Communities and Education

It is perhaps quite obvious that Universities are communities at the core, but perhaps not. While we may pay leap service to the idea of a community, from the language we employ, we mean them to be factories.

Nothing against factories, and they are indeed communities too, it must be said. However, that is not how we see a factory, do we? In fact, that factories are communities of people have been lost from our imagination. Rather, we have developed a top-down, process view of what happens in factories - raw material comes in and finished products go out - and regarded the human community around this a distraction, a cost, something to be dispensed into once machines have got smart enough.

We adopt a process view of the universities - applicants come in and graduates go out - and regarded them exactly as factories. Our focus has shifted what happens afterwards, to the finished good and its demands, and not so much what happens inbetween. That knowledge could be created through interactions and connections is lost on us, and rather, we see the process in the university as a fixed amount of knowledge, pre-packaged (in the form of textbooks or online content), that needs to be injected into the learners, and, bingo. Our conception of educational quality has become progressively industrial, to be measured in terms of employment outcomes and starting salaries. 

This is all very fine - students need jobs, after all - but overdoing this, as we do now, undermines the community life in the university. It is now referred to as 'social life', with some justifications when you consider party school culture of some universities, but not so when this becomes a sweeping label for everything that goes on in an university. In fact, this 'social life' label, which consistently scores on the students' agenda, transforms university life through its usage, as private institutions stretch themselves to create facilities and arrange events to help build 'social life', retroactively justifying its usage. So, the label becomes the concept it is meant to be, excluding everything but the core process - or what is deemed to be the core process - and sweeping the university community under the carpet.
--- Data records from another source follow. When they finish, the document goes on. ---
DFT results

crystal, symmetry, case, method, result
Cl6 Co1 Li1 Tl2, Fm-3m, -, DFT-HSE06, calculated band gap 2.37 eV
Cl2 Cs1 Li1, P4/nmm, -, r2SCAN+rVV10, calculated least direct gap 6.12 eV
Cs1 Pb5 Rh2 Tl1 (0 0 1) surface, Cmmm, terminated at a different atomic plane, DFT-PBE, surface energy 0.27 J/m²
Mg1 Pr1 Sn1, Pnma, -, DFT-r2SCAN, density 5.72 g/cm³; energy above competing phases 21 meV/atom; states at Fermi level 0.45 per eV per atom
"GaSb, doped with 10^20.45 cm⁻³ Cd, grown at 700 °C with anion share 0.75", -, -, HSE (33% exact exchange) with PBEsol spin-orbit shift, acceptor level 0.0128 eV
C6 Ca1 Ga2 Mg1, P6mm, -, DFT-r2SCAN, formation energy -0.12 eV per atom
Cs2 Li1 O4 V1, Cmc21, -, DFT-r2SCAN, density 4.26 g/cm³; energy above competing phases -29 meV/atom; cohesive energy 4.82 eV/atom
tetragonal LiYO2, I41/amd, -, DFT-r2SCAN, formation energy -3.15 eV per atom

The problem with this is that universities have more functions that certifying graduate skills. This may be cliche, but universities are not training departments of big corporations, nor just research labs, but a social institution. I am often told that the current spread of youth discontent, Arab Spring is cited as a particular example, is there because universities are not doing their jobs and young people are not finding employment. This may be true, but, equally, turning universities into narrow silos, where one goes to do just one thing, learns and gets out, shuts up all the conversations across political and social group boundaries, limit the ideas within a narrow disciplinary spheres and create boundaries of connections and thoughts that are bound to flare up one day. 

There is another way: Thinking of universities as communities. Not training places with degree granting capabilities, but a place to engage, converse and explore, run into ideas that one would not otherwise encounter, meet someone who do not belong to one's side of the street and live in a microcosm of the world at large. It is hardly reducible to some online classes, time tables and assessment grades: It is a way of coming to terms with the world.